The Lovely Bones by Alice Sebold churns most reader’s stomachs whenever they pick up and read the first page, let alone chapter; it is purely because of the subject matter, a young girl barely in her teens is raped and murdered by her neighbour. Although I did find the subject matter very difficult, I saw over all of that and continued to give the book a chance. It is something outside of the genre I would usually read, but as I read on, I realised that actually, this book deserves to be noted as a fantasy novel rather than a crime one which most people assume it to be.
When you overcome the violence and the graphicness of this novel you will come to realise that it is a beautiful story about a young dead girl coming to terms with her own death and trying to let her living family go. Until she lets them go in her heart, they cannot stop grieving, she is the key to how much they grieve or not – the more she clings onto the living the less likely they are to heal quickly from their loss of her.

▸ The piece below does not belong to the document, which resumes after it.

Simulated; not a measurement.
{"formula": "CrI2F2", "space_group": "Cmmm", "property": "electric field gradients and quadrupole couplings", "method": {"name": "r²SCAN+U+rVV10 (U = 1 eV on Cr)", "program": "dft", "known_error": "In our tests on 74 crystals, none a known magnet or with a U, 83 quadrupole couplings lay typically 10% from the measured ones, but small ones can be far off, and in four salts with nearly degenerate d orbitals Fe's Mössbauer splittings were mostly 1.6 to 3 times too large."}, "notes": ["The gradients are for atoms at rest. Vzz is the tensor's principal value of largest size. A coupling is the size of eQVzz/h, for the isotope's tabulated quadrupole moment Q (Stone, IAEA, INDC(NDS)-0833, 2021).", "Spin–orbit coupling is left out, which can move the gradients at and beside I. In our tests it moved some heavy elements' by next to nothing, and Bi's in Bi₂Se₃ by over half.", "The gradients are those of the magnetic state, whose order, uneven filling of the orbitals or slight distortion can give a site a gradient or an asymmetry that the structure's symmetry forbids. Where it makes a site's atoms differ, the largest is given. An NQR line leaves out the hyperfine field of that order, which would split it.", "The remaining notes are on the crystal's structure and ground state.", "r²SCAN+U+rVV10 can choose the wrong magnetic order, or give one to a crystal that really has none."], "caution": "Some of these results are doubtful; see the notes after them.", "structure": {"cell": {"a": 8.18, "b": 9.373, "c": 3.071}, "sites": [["Cr", "2a", 0, 0, 0], ["I", "4i", 0, 0.2944, 0], ["F", "4h", 0.1481, 0, 0.5]], "relaxed_in": "r²SCAN+U+rVV10 (U = 1 eV on Cr)", "starting_structure": "a calculated one, made by putting other elements into a structure from the Materials Project or the Crystallography Open Database and relaxing it with the learned potential PET-OMat"}, "values": {"sites": {"Cr": {"Vzz_1e21_V_per_m2": -1.9, "asymmetry": 0.77, "isotope": "53Cr", "quadrupole_coupling_size_MHz": 6.88, "highest_NQR_line_MHz": 3.76}, "I": {"Vzz_1e21_V_per_m2": -66.6, "asymmetry": 0.98, "isotope": "127I", "quadrupole_coupling_size_MHz": 1107, "highest_NQR_line_MHz": 294}, "F": {"Vzz_1e21_V_per_m2": 8.44, "asymmetry": 0.94}}}, "ground_state": {"method": "r²SCAN+U+rVV10", "program": "dft", "energy_above_hull_meV_per_atom": 124, "magnetic_order": "antiferromagnetic"}, "notes_on_the_results": {"notes": ["By Löwdin's projections, I's p orbital along the axis of Vzz holds 1.97 electrons, and the two across it 1.55 each on average. These counts move charge from anions to cations, so they compare only between sites with like neighbours, and to about 0.03 electron. In our tests such counts followed large changes of a gradient, but not always those of about 10%.", "At Cr and F, a coarser mesh of k-points may change the gradient by up to a quarter, or by 0.04 × 10²¹ V/m² where it is small.", "Where the asymmetry is near 1, Vzz's sign and axis say little.", "The remaining notes are on the crystal's structure and ground state.", "The electrons with a U may settle in several states, and this is the lowest that a search found in this cell.", "The crystal comes out as a metal with its U, which suits insulators: a U favours moments, and an order of charges or orbitals that would open a gap can be missed."]}, "run_times": {"this_property": ["r²SCAN+U+rVV10 single point with electric field gradients, 2 runs (10 atoms, spin-polarised): 28 s (1,596 k-points) and 39 s (800 k-points) on 16 vCPUs.", "r²SCAN+U+rVV10 single point (10 atoms, 390 k-points, spin-polarised): 15 s on 16 vCPUs (AMD EPYC).", "Together these used 22 vCPU-minutes."]}}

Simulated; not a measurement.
{"material": "Ruddlesden–Popper Ca₂TiO₄, stress-free", "wanted": "its permittivity, soft modes and gap, as a capacitor's dielectric", "series": ["Ruddlesden–Popper A₂TiO₄, stress-free: A changes", "Ruddlesden–Popper Ca₂MO₄, stress-free: M changes", "Ruddlesden–Popper Caₙ₊₁TiₙO₃ₙ₊₁, stress-free: n changes"], "method": "Plane-wave PAW DFT in VASP 6.6.1 (a patched build, r10), at 0 K and without spin, in a neutral periodic cell, Ca₈Ti₄O₁₆. It has a cutoff of 600 eV, mostly the GW potentials, a correction for Pulay stress, and 8 k-points, moved a quarter of a step off Γ. The learned potential PET-MAD searched for distortions from 34 shaken starts, and PBEsol relaxed its lowest 3 minima and went on from the lowest. Each functional relaxed the atoms and the lattice itself, and went on downhill wherever a vibration at Γ was unstable, alone or with a strain, whose stiffness was taken from the learned potential. So only distortions with this cell's period were tried. Force constants are by central differences: along all 81 directions in PBEsol, and along the soft and polar ones (16 in r²SCAN+rVV10 and 16 in the LDA) in the others, with PBEsol's between the rest. Optical permittivities and Born charges are by perturbation theory, which VASP doesn't have for meta-GGAs. So each permittivity that is labelled r²SCAN+rVV10 has that functional's structure and forces, but PBEsol's optical part and Born charges on that structure. For fields of 1 MV/cm, the atoms are relaxed at fixed strain under the field's forces on their zero-field Born charges, with the symmetry that the field leaves. Gaps are on a finer mesh through Γ. A hybrid's is for the r²SCAN+rVV10 structure, as PBEsol's gap there plus the hybrid's change from it on a coarse mesh. The dielectric-dependent hybrid is PBE0 with its share of exact exchange set to 1 over PBEsol's mean optical permittivity there.", "definitions": "Permittivities are relative and at fixed strain, for one domain with classical ions at 0 K, and have no part from moving walls, hopping defects or carriers. a, b and c are the conventional axes of the ideal Ruddlesden–Popper structure, as this cell deforms them. Where it shears them, values along a, b and c are along the three perpendicular directions that lie nearest to them. A mean is a third of the trace. A numerical range is for every force constant being 0.1 eV/Å² stiffer or softer, and a permittivity is given as over a value where a direction that carries a dipole is too flat to resolve. The permittivity between two fields is the change in electric displacement over the change in field, each applied to the relaxed cell. An axis's soft mode is the lowest transverse vibration that gives at least a tenth of the ions' permittivity along it, or else the one that gives most. A negative frequency is an imaginary one. A polar distortion is one that allows a polarisation which the ions on their ideal sites wouldn't, and may be only a dopant's off-centring. Shifts are from the nearest ideal sites, less the anions' mean shift. Their polarisation has no part from the electrons, and includes that of the atoms that move around a dopant or vacancy, which isn't ferroelectricity. Space groups hold within 0.012 Å, and coordinations are Hoppe's effective ones. A cell's framework is the bonds of the cations on Ti's sites, up to 1.3 times each one's mean length. The cell counts as its phase while it keeps most of the ideal framework's bonds, gains few others, and keeps roughly its shape, so it may be tilted, distorted, or rebuilt around a dopant.", "known_errors": ["Against measurements, where the first method is judged by marks that were set beforehand. In these checks alone, a cell with any polar distortion counts as having a 1/ε of 0, since none of the measured crystals is ferroelectric.", "1/ε of titanates and KTaO₃ at room temperature, in r²SCAN+rVV10, PBEsol and the LDA: 5 values are off by a mean 46%, 61% and 32%, or with signs −43%, −61% and −12% (mark 20%). That misses. Scored again afterwards, with each polar cell's own permittivity: 5 values are off by a mean 36%, 42% and 32%, or with signs −33%, −41% and −12%.", "1/ε of rutile, titanates and BaZrO₃ under 50 K, in r²SCAN+rVV10, PBEsol and the LDA: 6 values are off by a mean 32%, 49% and 32%, or with signs −27%, −49% and −2.0% (mark 20%). That misses.", "1/ε between undoped oxides or their axes, in r²SCAN+rVV10, PBEsol and the LDA: 20 changes are off by 23%, 24% and 25% of their mean size (mark 50%); the sign is right in 20, 20 and 20 of 20 (mark 80%). That passes. Scored again afterwards, with each polar cell's own permittivity: 20 changes are off by 24%, 26% and 25% of their mean size; the sign is right in 20, 19 and 20 of 20.", "Whether a crystal, alloy or strained film is ferroelectric when cold: the check is pending.", "SrTiO₃'s permittivity between ±1 MV/cm at room temperature, from a fit that is probably extrapolated, and which of two directions in rutile a field lowers more, in r²SCAN+rVV10, PBEsol and the LDA: 1 value is off by 39%, 54% and 17%, or with signs 39%, 54% and 17% (mark 30%); the sign is right in 1, 1 and 1 of 1 (mark 100%). That misses.", "Undoped oxides' soft modes at room temperature, in r²SCAN+rVV10, PBEsol and the LDA: 11 values are off by a mean 17%, 27% and 15%, or with signs −14%, −27% and −9% (mark 15%). That misses.", "Undoped oxides' lattice constants at room temperature, in r²SCAN+rVV10, PBEsol and the LDA: 12 values are off by a mean 0.2%, 0.3% and 1.2%, or with signs −0.2%, −0.3% and −1.2% (mark 0.5%). That passes.", "Undoped oxides' optical permittivity, which for the first method is PBEsol's on its structure, in r²SCAN+rVV10, PBEsol and the LDA: 7 values are off by a mean 15%, 16% and 15%, or with signs 15%, 16% and 15% (mark 10%). That misses.", "Undoped oxides' gaps, mostly optical ones, in HSE06, the dielectric-dependent hybrid, r²SCAN+rVV10, PBEsol and the LDA: 18 values are off by a mean 8%, 6%, 29%, 42% and 40%, or with signs −2.6%, 3.0%, −29%, −42% and −40% (mark 10%); 11 changes are off by 38%, 20%, 38%, 48% and 43% of their mean size (mark 50%); the sign is right in 10, 11, 10, 9 and 10 of 11 (mark 80%). That passes.", "A ferroelectric cell's permittivity is that of one frozen domain. So a dopant or strain that makes it more polar can lower it here, and yet raise it at room temperature, by bringing the Curie point nearer. No such permittivity has a check against measurements.", "A finer k-mesh moved a soft mode's force constant by up to 0.1 eV/Å² in rutile, anatase and SrTiO₃, which is about 3% of a permittivity of 100, and 30% of one of 1,000. Equivalent axes can differ by as much. Four cases were repeated whole on finer meshes, which moved their gaps by under 1%.", "In the first 63 repeats in Quantum ESPRESSO, with other potentials, PBEsol's 1/ε differed by a median 3%. Soft crystals differed more: KTaO₃'s permittivity was about 330 here and 2,500 there, and BaO's 109 and 75."], "static_permittivity_along_a_b_c": {"r²SCAN+rVV10": [73.4, 73.4, 18.1], "PBEsol": [86.3, 86.3, 18.6], "LDA": [63.8, 63.8, 17.5]}, "mean_static_permittivity": {"r²SCAN+rVV10": 55.0, "PBEsol": 63.7, "LDA": 48.4}, "principal_static_permittivities": {"r²SCAN+rVV10": [18.1, 61.6, 85.3], "PBEsol": [18.6, 78.2, 94.3], "LDA": [17.5, 58.1, 69.5]}, "optical_permittivity_along_a_b_c": {"PBEsol on the r²SCAN+rVV10 structure": [5.15, 5.15, 4.84], "PBEsol": [5.13, 5.13, 4.8], "LDA": [5.16, 5.16, 4.83]}, "along b (the most polarisable axis in PBEsol)": {"static_permittivity's_numerical_range": {"r²SCAN+rVV10": [70.2, 77.1], "PBEsol": [82.1, 91.0], "LDA": [61.5, 66.3]}, "permittivity_between_fields_of_±1_MV_per_cm": {"r²SCAN+rVV10": 70.3, "PBEsol": 80.8, "LDA": 61.8}, "polarisation_gained_in_each_field_uC_per_cm2": {"r²SCAN+rVV10": [6.14, 6.14], "PBEsol": [7.06, 7.06], "LDA": [5.38, 5.38]}, "energy_stored_in_each_field_J_per_cm3": {"r²SCAN+rVV10": [2.99, 2.99], "PBEsol": [3.4, 3.4], "LDA": [2.64, 2.64]}}, "soft_mode_along_a_b_c_per_cm": {"r²SCAN+rVV10": [116, 116, 268], "PBEsol": [114, 114, 261], "LDA": [124, 124, 271]}, "its_share_of_the_ions'_permittivity": {"r²SCAN+rVV10": [0.38, 0.38, 0.11], "PBEsol": [0.35, 0.35, 0.14], "LDA": [0.25, 0.25, 0.13]}, "the_cell's_lowest_and_highest_optical_vibration_per_cm": {"PBEsol": [91, 791]}, "gap_eV": {"r²SCAN+rVV10": 2.84, "PBEsol": 2.4, "LDA": 2.4, "HSE06": 4.02, "dielectric-dependent hybrid": 4.27}, "dielectric-dependent_hybrid's_share_of_exact_exchange": 0.198, "space_group": {"r²SCAN+rVV10": "Pbca", "PBEsol": "Pbca", "LDA": "Pbca"}, "a_b_c_A": {"r²SCAN+rVV10": [3.802, 3.802, 11.886], "PBEsol": [3.814, 3.814, 11.78], "LDA": [3.773, 3.773, 11.668]}, "angles_deg": {"r²SCAN+rVV10": [90.0, 90.0, 89.7], "PBEsol": [90.0, 90.0, 89.9], "LDA": [90.0, 90.0, 89.9]}, "volume_per_formula_unit_A3": {"r²SCAN+rVV10": 85.9, "PBEsol": 85.66, "LDA": 83.04}, "mean_polar_shift_of_Ti_along_a_b_c_A": {"r²SCAN+rVV10": [0.0, 0.0, 0.0], "PBEsol": [0.0, 0.0, 0.0], "LDA": [0.0, 0.0, 0.0]}, "mean_angle_at_the_anions_that_join_octahedra_deg": {"r²SCAN+rVV10": 157.8, "PBEsol": 157.0, "LDA": 156.4}, "what_explains_them_in_r²SCAN+rVV10": {"by_element": {"Ca": {"mean_bond_A": 2.409, "shortest_bond_A": 2.263, "coordination": 6.0, "largest_shift_A": 0.18, "mean_PBEsol_born_charge_along_a_b_c_e": [2.32, 2.32, 2.68]}, "Ti": {"mean_bond_A": 1.947, "shortest_bond_A": 1.937, "coordination": 6.0, "largest_shift_A": 0.0, "mean_PBEsol_born_charge_along_a_b_c_e": [6.83, 6.83, 5.21]}, "O": {"largest_shift_A": 0.37, "mean_PBEsol_born_charge_along_a_b_c_e": [-2.87, -2.87, -2.64]}}, "framework's_bonds": {"ideal": 24, "lost": 0, "new": 0}, "valence_edge": {"over_the_mean_potential_at_the_oxygen_cores_eV": 121.68, "elements'_shares": {"O": 0.95}}, "conduction_edge": {"over_the_mean_potential_at_the_oxygen_cores_eV": 124.52, "elements'_shares": {"Ti": 0.95}}}, "r²SCAN+rVV10_structure": {"cell_A": [[3.813, 3.813, 0.0], [3.791, -3.791, 0.0], [0.0, 0.0, -11.886]], "fractional_positions": {"Ca": "0.9880 0.4734 0.1490; 0.0120 0.5266 0.8510; 0.5120 0.9734 0.1490; 0.4880 0.0266 0.8510; 0.9880 0.0266 0.6490; 0.0120 0.9734 0.3510; 0.5120 0.5266 0.6490; 0.4880 0.4734 0.3510", "Ti": "0.0000 0.5000 0.5000; 0.5000 0.0000 0.5000; 0.0000 0.0000 0.0000; 0.5000 0.5000 0.0000", "O": "0.9471 0.4867 0.6637; 0.0529 0.5133 0.3363; 0.2906 0.2910 0.5173; 0.9471 0.0133 0.1637; 0.0529 0.9867 0.8363; 0.5529 0.9867 0.6637; 0.4471 0.0133 0.3363; 0.2906 0.2090 0.0173; 0.2094 0.7910 0.5173; 0.2094 0.7090 0.0173; 0.7906 0.2090 0.4827; 0.7094 0.7090 0.4827; 0.5529 0.5133 0.1637; 0.4471 0.4867 0.8363; 0.7094 0.7910 0.9827; 0.7906 0.2910 0.9827"}}, "run_times": ["a search with the learned potential PET-MAD, 3 runs (16 to 28 atoms): 34 to 93 s each on 16 vCPUs (AMD EPYC).", "PBEsol relaxation in VASP, 8 runs (16 to 28 atoms): 96 to 352 s each on 16 vCPUs (AMD EPYC, Intel Xeon).", "PBEsol forces on displaced atoms in VASP, 5 runs (16 to 28 atoms): 248 to 1,317 s each on 16 vCPUs (AMD EPYC).", "r²SCAN+rVV10 relaxation in VASP, 3 runs (16 to 28 atoms): 630 to 951 s each on 16 vCPUs (AMD EPYC).", "PBEsol permittivity and Born charges by perturbation theory in VASP, 4 runs (16 to 28 atoms): 528 to 1,285 s each on 16 vCPUs (AMD EPYC, Intel Xeon).", "r²SCAN+rVV10 forces on displaced atoms in VASP, 7 runs (16 to 28 atoms): 498 to 1,077 s each on 16 vCPUs (AMD EPYC, Intel Xeon).", "r²SCAN+rVV10 relaxation under constant forces in VASP (28 atoms): 1,196 s on 16 vCPUs (AMD EPYC).", "r²SCAN+rVV10 levels on a fine mesh in VASP (28 atoms): 439 s on 16 vCPUs (AMD EPYC).", "PBEsol relaxation under constant forces in VASP (28 atoms): 276 s on 16 vCPUs (AMD EPYC).", "PBEsol levels on a fine mesh in VASP, 4 runs (16 to 28 atoms): 107 to 304 s each on 16 vCPUs (AMD EPYC, Intel Xeon).", "LDA relaxation in VASP, 3 runs (16 to 28 atoms): 141 to 285 s each on 16 vCPUs (AMD EPYC).", "LDA forces on displaced atoms in VASP, 4 runs (16 to 28 atoms): 131 to 834 s each on 16 vCPUs (AMD EPYC).", "LDA permittivity and Born charges by perturbation theory in VASP (28 atoms): 1,126 s on 16 vCPUs (Intel Xeon).", "LDA relaxation under constant forces in VASP (28 atoms): 108 s on 16 vCPUs (Intel Xeon).", "LDA levels on a fine mesh in VASP (28 atoms): 125 s on 16 vCPUs (Intel Xeon).", "HSE06 single point in VASP, 3 runs (16 to 28 atoms): 238 to 1,084 s each on 32 vCPUs (AMD EPYC, Intel Xeon).", "dielectric-dependent hybrid single point in VASP (28 atoms): 1,064 s on 32 vCPUs (AMD EPYC)."]}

This is a lesson that Susie Salmon is learning throughout the entire novel, as well as realising that her little experience of heaven is only the beginning of what is beyond that mysterious door she keeps seeing. It is a story about Susie’s observations of the living, including the life of her murderer Mr. Harvey and her adventures in the limbo heaven with other murdered victims. How they are trying to use their imagination to create a world in which they want to be in, whilst dead.
The mysterious door can only be opened to Susie once she decides to move on and try not to think and worry too much about the living, when the door is opened, she can in effect find peace. Perhaps she gets reincarnated? Perhaps she goes to true heaven? Nobody knows, but it would be lovely to think of it in such terms. That is why I find the book is beautiful. Forget the violence; forget the sordidness, just read the book to the end. It is a treasure; it is in my top ten favourites of all time. It is very touching and there is justice in this book, though it is very obscure and indirect.